Fellow city rockers Del Amitri have previously revealed how McCormack's was responsible for the recruitment of their guitarist Iain Harvie. Back in the '80s lead singer and band founder Justin Currie put up a notice in the Bath Street shop - although it didn't bear fruit right away.
He told writer Rhiannon Holly in 2018: “For two weeks we just met all these really rubbish people and then Iain came in and it was just a completely different ballgame – a proper person who was interested in music and really into writing as well.”
Teenage Fanclub frontman Norman Blake even worked at McCormack's for a spell when he was 17, and had the privilege of serving folk legend John Martyn.

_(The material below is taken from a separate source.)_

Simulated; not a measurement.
{"formula": "Rb2TlFeO4", "space_group": "I-4", "property": "Bader charges", "method": {"name": "r²SCAN+U (U = 2.5 eV on Fe), with Bader's analysis of the density", "program": "our DFT code", "known_error": "In our tests on over 100 crystals, our DFT code's and VASP's mean charges of an element differed by 0.01 e in the median, and by about 0.3 e at most, in perchlorates, where our DFT code's match a calculation with all the electrons."}, "notes": ["A Bader charge is not an oxidation state: in a salt it's usually smaller, and in an alloy it also counts how the atoms share the space.", "Our own script averages the atoms' charges, and gives any maximum of the density on a bond between two like atoms of a non-metal or metalloid to those atoms.", "The values leave out spin–orbit coupling.", "The remaining notes are on the crystal's structure and ground state.", "In our tests on oxides, the gap in r²SCAN with a U missed measured ones by 0.5 eV on average, and was about as often too wide as too narrow.", "r²SCAN+U can choose the wrong magnetic order, or give one to a crystal that really has none."], "structure": {"cell": {"a": 6.137, "c": 7.887}, "sites": [["Rb", "2a", 0, 0, 0], ["Rb", "2c", 0, 0.5, 0.25], ["Tl", "2b", 0, 0, 0.5], ["Fe", "2d", 0, 0.5, 0.75], ["O", "8g", 0.1401, 0.275, 0.6295]], "relaxed_in": "r²SCAN+U (U = 2.5 eV on Fe)", "starting_structure": "a calculated one from the Alexandria database"}, "values": {"mean_charges_e": {"Rb": 0.85, "Tl": 1.43, "Fe": 1.78, "O": -1.23}, "mean_basin_volumes_Å3": {"Rb": 24.9, "Tl": 20.2, "Fe": 10.1, "O": 17.1}}, "ground_state": {"method": "r²SCAN+U", "program": "our DFT code", "energy_above_hull_meV_per_atom": 54, "magnetic_order": "antiferromagnetic"}, "run_times": {"this_property": ["Our DFT code, r²SCAN+U single point with Bader charges (16 atoms, 144 k-points, spin-polarised): 45 s on 16 vCPUs (Intel Xeon)."]}}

"McCormack’s was a Glasgow institution," he told the Guardian last year. "I got to meet the artists that came in when they were playing Glasgow. I was told that John Martyn never paid for his guitar strings so I handed them over and he went: 'Thanks, wee man!'
"I got to test the latest synthesisers and the reason I’m good at tuning guitars is because I did it 5,000 times in McCormack’s."
Sadly, McCormack's, like so many of Glasgow's great institutions from down the years, is no more. In 2011, with debts mounting, the family took the difficult decision to close their Bath Street store.
The premises are now occupied by the Tron Church Glasgow.